> Work required:
Search the entries below for "glass". Report each line where it occurs.

> Supplied information:

Computed values

| compound | symmetry | functional | remark | calculated Eg [eV] | lab value |
|---|---|---|---|---|---|
| trigonal Zn₂SeS | P3m1, no. 156 | DFT-HSE06 | - | 2.7 | - |
| rhombohedral Sr₃Au₂ | R3̄, no. 148 | DFT-r2SCAN | - | 0.0 | - |
| ZnAu2AlF7 | Imma | DFT-HSE06 | - | 1.5 | - |
| TiIr2 | Cmmm | DFT-r2SCAN | - | 0.0 | - |
| rhombohedral Gd₃Y₅O₁₂ | R3̄, no. 148 | DFT-r2SCAN | - | 4.3 | - |
| delafossite copper aluminum oxide | R3̄m, no. 166 | DFT-HSE06 | - | 3.5 | - |
| Ge2Sb2S5 | P-3m1 | G0W0 with spin-orbit coupling | - | 0.8 | - |
| LN-type zinc metastannate | - | DFT-HSE06 | - | 3.2 | band gap 3.4 eV |
| ScTiN2 | R-3m | r2SCAN+rVV10 | - | 0.0 | - |
| rhombohedral Sr₄CdO₅ | R3̄m, no. 166 | DFT-HSE06 | - | 3.8 | - |
| hexagonal KHgSb | P6₃/mmc, no. 194 | DFT-r2SCAN | without spin-orbit coupling | 0.0 | band gap 0.2 eV (roughly, an indirect gap, at 10 K, by angle-resolved photoemission, on a single crystal) |
| rhombohedral barium cyanamide (BaCN₂) | R3̄c, no. 167 | DFT-HSE06 | - | 3.3 | - |
| tetragonal Zn₅Al₂S₈ | I4̄m2, no. 119 | DD-r2SCANH with spin-orbit coupling | - | 4.2 | - |
| monoclinic GaAl₂N₃ | Cm, no. 8 | DD-RSH-CAM with spin-orbit coupling | - | 5.4 | GaAl2N3 (alloy, P63mc): band gap 4.87 eV (film, optical transmittance and reflectance) |
| monoclinic lutetium molybdate (Lu₂Mo₃O₁₂) | C2/c, no. 15 | DFT-HSE06 | - | 4.5 | - |
| monoclinic Cu₂MgGeSe₂S₂ | C2, no. 5 | DFT-HSE06 | - | 1.6 | - |
| triclinic Ba₁₈Sr₃₅CaO₅₄ | P1, no. 1 | DFT-HSE06 | - | 4.2 | - |
| Ho3ZrN4 | Cmmm | DFT-r2SCAN | 4f levels left out | 0.0 | - |
| cubic bismuth stannate | - | DFT-HSE06 | - | 3.8 | Bi2Sn2O7 (phase not stated): optical gap 2.79 eV (powder, direct-transition Tauc plot, UV-vis diffuse reflectance) |
| tetragonal BaMnCuAs₂ | I4̄m2, no. 119 | DFT-r2SCAN | - | 0.0 | - |
| Na2TlGdCl6 | R-3 | DFT-HSE06 | - | 5.3 | - |
| monoclinic Pb₁₅ZnO₁₆ | Cm, no. 8 | HSE06+D3 | - | 3.0 | - |
| Mg7CdTa16O48 | Fmmm | DFT-HSE06 | - | 4.4 | - |
| beta-Au₂Al | - | DFT-r2SCAN | - | 0.0 | Au2Al (phase not stated): band gap 0 eV (metallic, no gap) |
| tetragonal ZnBeTe₂ | I4̄2d, no. 122 | DD-r2SCANH with spin-orbit coupling | - | 2.7 | - |
| tetragonal Cd₂OS | I4̄2d, no. 122 | HSE06 with spin-orbit coupling | - | 1.3 | - |
| Lu3BC3 | Cmcm | DFT-r2SCAN | - | 0.0 | - |
| YGaN2 | Pmc21 | DFT-HSE06 | - | 2.4 | - |
| orthorhombic Tl₃WO₇ | Cmcm, no. 63 | DFT-HSE06 | - | 0.0 | - |
| monoclinic Cu₈Hg₃RhSi₄Te₈Se₈ | C2, no. 5 | r2SCAN+rVV10 | - | 0.0 | - |
| Bi8Se3 | R-3m | HSE06 with spin-orbit coupling | - | 0.0 | - |
| rhombohedral Ba₂MgC₆O₆N₆ | R3̄, no. 148 | DFT-HSE06 | - | 5.7 | - |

First-principles data

Q: What does r2SCAN+rVV10 give for the P21/c monoclinic phase of HfO<sub>2</sub> with Yb dopants at 18.8% of cation sites and charge-neutralizing O vacancies at 4.69% of sites (cell and ions relaxed to zero stress, single Hf<sub>26</sub>Yb<sub>6</sub>O<sub>61</sub> SQS cell)?
A: The mean Born effective charge of Yb is 3.81 e, the mean Born effective charge of Hf is 5.03 e and the mean Born effective charge of O is -2.52 e.

Task: estimate the LAK on r2SCAN geometries result for an O atom (bonded to 2 In and 2 Zn at 1.95 to 2.40 Å) in In-Ga-Zn oxide (amorphous, 1:1:4 metal atomic ratio) (sample 3, generated by quenching, no defect introduced) (remark: such values missed their lab check; a learned potential made the glass).
Answer: quadrupole coupling C_Q of ¹⁷O -3.18 MHz

Q: What does r2SCAN+rVV10//rev-vdW-DF2 give for solid Ga(hfac)3 (hypothetical P21/c molecular crystal with 4 formula units in the primitive cell, packing taken from the Cr analog) (remark: the same calculation in rev-vdW-DF2 missed its lab check on differences between like compounds; melting and decomposition are ignored; a very soft mode may overstate the entropy and pressure)?
A: The log10 of the vapor pressure in Pa (0 °C) is -7.3, the log10 of the vapor pressure in Pa (25 °C) is -4.9, the log10 of the vapor pressure in Pa (50 °C) is -2.8, the log10 of the vapor pressure in Pa (100 °C) is 0.4 and the sublimation temperature at a vapor pressure of 1 Torr is 406 K.

Q: What does DFT-r2SCAN give for the Sc adatom on Al/Sc-terminated L12 Al3Sc(100) (ideal cut, lowest-energy termination) (remark: this method missed its lab check on pure metals' adatoms; uses lower magnetic states in which it wasn't relaxed)?
A: The migration barrier is 0.33 eV and the activation energy of diffusion, formation plus migration (stoichiometric crystal at 300 °C) is 2.92 eV.

Task: estimate the DFT-r2SCAN result for H<sub>i</sub>–Ca<sub>Hf</sub> in baddeleyite-type hafnia (charge -1, C1 symmetry, local vibrational mode: the 2nd highest of 3, a bend or wag of H across its bond to O).
Answer: share of the mode's kinetic energy (on the defect's H) 0.97

Task: estimate the scalar-relativistic LDA result for a neutral I atom interacting with a neutral Au atom in vacuum (ΔE = E<sub>pair</sub> − ΣE_atom, lowest electronic state identified) (remark: not checked against measurements).
Answer: interaction energy (1.5 Å apart) 33.70 eV, interaction energy (1.6 Å apart) 20.23 eV, interaction energy (1.8 Å apart) 5.642 eV, interaction energy (2 Å apart) -0.468 eV, interaction energy (2.2 Å apart) -2.771 eV and interaction energy (2.4 Å apart) -3.372 eV

Task: estimate the harmonic transition-state theory on r2SCAN+rVV10//rev-vdW-DF2 result for the elementary step SiHCH3* + * → SiCH3* + H* on TaSi2(10-12) with Si termination (remark: the same calculation in rev-vdW-DF2 missed its lab check on barriers; the surface itself rearranges).
Answer: log10 of the forward rate constant in s⁻¹ (200 °C) 12.6, log10 of the forward rate constant in s⁻¹ (300 °C) 12.7 and log10 of the forward rate constant in s⁻¹ (400 °C) 12.7

Task: estimate the DFT-r2SCAN result for P<sub>Al</sub> in α-aluminum oxide (ground-state structure at each charge state q) (remark: the supercell may bias an open shell's anisotropy; not checked against measurements).
Answer: lowest principal value of the elastic dipole (positive if it expands the crystal) (charge -1, Fermi level at the valence band top) 8.7 eV, middle principal value of the elastic dipole (positive if it expands the crystal) (charge -1, Fermi level at the valence band top) 21.4 eV and highest principal value of the elastic dipole (positive if it expands the crystal) (charge -1, Fermi level at the valence band top) 21.4 eV

Q: What does PBE0-D3(BJ)//ωB97X-D3(BJ) give for the gas-phase dissociative electron attachment e⁻ + ZrCl3(SMe) → ZrCl2(SMe)⁻ (rearranged) + Cl (remark: not checked against measurements; a ground state's spin is unsure)?
A: The thermochemical threshold energy at 0 K is 3.60 eV.

Task: estimate the transition-state theory on optB88-vdW//r2SCAN+rVV10 result for the reaction CoCp2 → Co(C5H5)* + C5H5* (CoCp2 = bis(cyclopentadienyl)cobalt) at a full inhibitor layer of butanethiol (bound by BuSH → C4H9S* + ½ H2; 6.1 per nm²) on bare (111) face of copper (in-plane cell area 1.48 nm², pressure of the gas 10 Pa) (remark: not checked against measurements; a surface atom is drawn up, over an unknown barrier; from a constrained structure, not a true saddle; the final products' energy is unknown; with estimated vibrations).
Answer: log10 of the net rate per site in s⁻¹, ignoring competing reactions (150 °C) -30.6, log10 of the net rate per site in s⁻¹, ignoring competing reactions (250 °C) -24.7 and log10 of the net rate per site in s⁻¹, ignoring competing reactions (350 °C) -20.7

Task: estimate the r2SCAN+rVV10 result for Mo(CO)6 adsorbed on a full inhibitor layer of bis(dimethylamino)dimethylsilane (bound by SiMe2(NMe2)2 + H* → SiC4H12N* + C2H7N; 2.1 per nm²), less one molecule per cell, on a-SiO<sub>2</sub> with an OH site density of 4.1 sites/nm² (1.45 nm² surface unit cell) (remark: one patch of a glass that a learned potential made; the reference layer relaxed to a lower form; the slab has a lower form).
Answer: shortest distance from the molecule's O to the surface's Si 3.22 Å, height of the precursor's Mo above the undisturbed layer's top heavy atom -0.1 Å and net Bader charge of the adsorbed molecule -0.02 e

Task: estimate the rev-vdW-DF2//r2SCAN+rVV10 result for HCl on C(100)-(2×1):H with one H per dimer carbon (molecular adsorption, coverage 0.99 nm⁻²) (remark: not checked against measurements).
Answer: adsorption energy (negative if bound) -0.14 eV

rhombohedral FeCrRh2O6 (No. 146), start: r²SCAN by spin-polarised G0W0 from r2SCAN (with PBEsol+U's spin-orbit coupling added) -> band gap by G0W0 from r2SCAN with spin-orbit coupling 1.59 eV, splitting of the conduction edge between the spins by G0W0 from r2SCAN with spin-orbit coupling 0.45 eV
CrVO3 (R3c), start: r²SCAN by spin-polarised G0W0 from r2SCAN (with PBE+U's spin-orbit coupling added) -> band gap by G0W0 from r2SCAN with spin-orbit coupling 1.48 eV, splitting of the conduction edge between the spins by G0W0 from r2SCAN with spin-orbit coupling 0.00 eV, margin from the conduction edge up to the lowest empty d level by G0W0 from r2SCAN with spin-orbit coupling 0.00 eV
orthorhombic Sr2FeO3 (No. 71), start: r²SCAN by spin-polarised G0W0 from r2SCAN (with PBE+U's spin-orbit coupling added) -> band gap by G0W0 from r2SCAN with spin-orbit coupling 1.78 eV, splitting of the conduction edge between the spins by G0W0 from r2SCAN with spin-orbit coupling 0.00 eV, margin from the conduction edge up to the lowest empty d level by G0W0 from r2SCAN with spin-orbit coupling 1.07 eV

> Answer space:
Task: estimate the LAK on r2SCAN geometries result for an O atom (bonded to 2 In and 2 Zn at 1.95 to 2.40 Å) in In-Ga-Zn oxide (amorphous, 1:1:4 metal atomic ratio) (sample 3, generated by quenching, no defect introduced) (remark: such values missed their lab check; a learned potential made the glass).
Task: estimate the r2SCAN+rVV10 result for Mo(CO)6 adsorbed on a full inhibitor layer of bis(dimethylamino)dimethylsilane (bound by SiMe2(NMe2)2 + H* → SiC4H12N* + C2H7N; 2.1 per nm²), less one molecule per cell, on a-SiO<sub>2</sub> with an OH site density of 4.1 sites/nm² (1.45 nm² surface unit cell) (remark: one patch of a glass that a learned potential made; the reference layer relaxed to a lower form; the slab has a lower form).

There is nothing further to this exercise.